Work task.
According to the recipe for cream of roasted carrot soup, to what temperature should the oven be heated?

Source text.
--- START ---

CREAM OF ROASTED CARROT SOUP(COOK'S ILLUSTRATED)



Cream of Roasted Carrot Soup(Cook's Illustrated) image

You can add 1 tablespoon grated fresh ginger with the garlic in step 2. This soup can also be served chilled.

Provided by Coppercloud

Categories     Vegetable

Time 1h10m

Yield 1 pot, 4 serving(s)

Number Of Ingredients 11

1 1/2 lbs carrots, peeled and sliced 1/2 inch thick (about 8 medium)
1 onion, medium halved and sliced 1/2 inch thick
2 teaspoons vegetable oil
salt
3 garlic cloves, minced-pressed through a garlic press (about 1 tablespoon)
1/4 cup dry white wine
1 bay leaf
1 1/2 cups low sodium chicken broth
1 1/2 cups low sodium vegetable broth
1/2 cup half-and-half
ground black pepper

Steps:

  • Adjust an oven rack to the middle position and heat the oven to 450 degrees. Toss the carrots, onion, 1 teaspoon of the oil and 1/2 teaspoon salt on a rimmed baking sheet and then spread in an even layer. Roast until the vegetables are well browned and softened, stirring occasionally, 25 to 30 minutes.
  • Transfer the roasted vegetables to a large saucepan. Add the remaining 1 teaspoon oil,cover,and cook over medium-low heat, stirring often, until the carrots soften further, 3 to 5 minutes. Add the garlic and cook until fragrant, about 30 seconds. Stir in the wine and bay leaf; cook until the wine has reduced by half, about 1 minute. Add the broths. Bring to a boil over medium-high heat; cover, reduce the heat to medium- low and simmer until the soup is flavorful, about 5 minutes.

--- END ---

Supplied information.
--- START ---

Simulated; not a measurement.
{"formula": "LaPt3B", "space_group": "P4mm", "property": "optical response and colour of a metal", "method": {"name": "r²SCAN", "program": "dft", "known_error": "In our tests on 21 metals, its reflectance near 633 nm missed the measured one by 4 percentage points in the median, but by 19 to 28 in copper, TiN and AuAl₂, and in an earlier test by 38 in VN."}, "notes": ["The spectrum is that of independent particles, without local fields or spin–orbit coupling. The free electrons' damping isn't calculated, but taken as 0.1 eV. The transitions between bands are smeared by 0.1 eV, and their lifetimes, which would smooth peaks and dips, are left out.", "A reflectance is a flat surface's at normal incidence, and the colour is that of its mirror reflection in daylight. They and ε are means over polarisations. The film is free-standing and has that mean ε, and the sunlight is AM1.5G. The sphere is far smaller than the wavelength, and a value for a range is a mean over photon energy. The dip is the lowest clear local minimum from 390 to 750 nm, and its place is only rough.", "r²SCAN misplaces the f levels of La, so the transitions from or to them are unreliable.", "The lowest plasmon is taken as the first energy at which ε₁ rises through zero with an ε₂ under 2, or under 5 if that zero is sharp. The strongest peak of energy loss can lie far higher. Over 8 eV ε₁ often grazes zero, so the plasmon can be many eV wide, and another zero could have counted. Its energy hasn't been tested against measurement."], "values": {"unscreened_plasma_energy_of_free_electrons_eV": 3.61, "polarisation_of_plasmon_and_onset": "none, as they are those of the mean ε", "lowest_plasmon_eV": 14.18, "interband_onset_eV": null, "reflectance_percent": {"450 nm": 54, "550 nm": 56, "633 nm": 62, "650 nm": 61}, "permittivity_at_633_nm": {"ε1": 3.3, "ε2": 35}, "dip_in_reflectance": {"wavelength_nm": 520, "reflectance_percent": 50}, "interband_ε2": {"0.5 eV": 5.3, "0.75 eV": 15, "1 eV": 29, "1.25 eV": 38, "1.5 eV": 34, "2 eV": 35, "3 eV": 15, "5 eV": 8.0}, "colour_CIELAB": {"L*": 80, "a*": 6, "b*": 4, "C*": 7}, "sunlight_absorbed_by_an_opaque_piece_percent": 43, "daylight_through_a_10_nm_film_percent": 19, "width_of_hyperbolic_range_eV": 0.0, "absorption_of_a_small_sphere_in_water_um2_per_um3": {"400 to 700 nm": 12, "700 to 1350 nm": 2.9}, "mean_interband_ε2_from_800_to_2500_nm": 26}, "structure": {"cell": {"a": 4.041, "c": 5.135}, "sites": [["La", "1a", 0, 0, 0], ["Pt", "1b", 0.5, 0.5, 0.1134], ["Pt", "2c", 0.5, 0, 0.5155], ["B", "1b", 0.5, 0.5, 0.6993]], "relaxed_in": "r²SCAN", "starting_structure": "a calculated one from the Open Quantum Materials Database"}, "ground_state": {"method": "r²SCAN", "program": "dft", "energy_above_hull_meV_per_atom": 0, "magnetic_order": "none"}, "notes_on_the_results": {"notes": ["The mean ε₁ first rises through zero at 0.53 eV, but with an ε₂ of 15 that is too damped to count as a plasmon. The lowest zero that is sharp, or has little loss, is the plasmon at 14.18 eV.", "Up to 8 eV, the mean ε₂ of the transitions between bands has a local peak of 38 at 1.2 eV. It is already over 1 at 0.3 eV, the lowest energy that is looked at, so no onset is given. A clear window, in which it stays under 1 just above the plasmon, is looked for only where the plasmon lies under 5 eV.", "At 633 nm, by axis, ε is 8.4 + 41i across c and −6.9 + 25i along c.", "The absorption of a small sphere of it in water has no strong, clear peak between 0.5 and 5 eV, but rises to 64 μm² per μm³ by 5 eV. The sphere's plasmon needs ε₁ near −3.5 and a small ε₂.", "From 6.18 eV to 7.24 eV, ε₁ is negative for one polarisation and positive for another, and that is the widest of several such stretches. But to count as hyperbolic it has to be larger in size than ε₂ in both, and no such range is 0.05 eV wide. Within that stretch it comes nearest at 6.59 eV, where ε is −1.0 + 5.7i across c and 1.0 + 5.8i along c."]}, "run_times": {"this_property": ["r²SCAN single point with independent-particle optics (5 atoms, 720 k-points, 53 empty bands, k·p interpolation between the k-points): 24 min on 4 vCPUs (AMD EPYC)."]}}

--- END ---

Result.
450 degrees.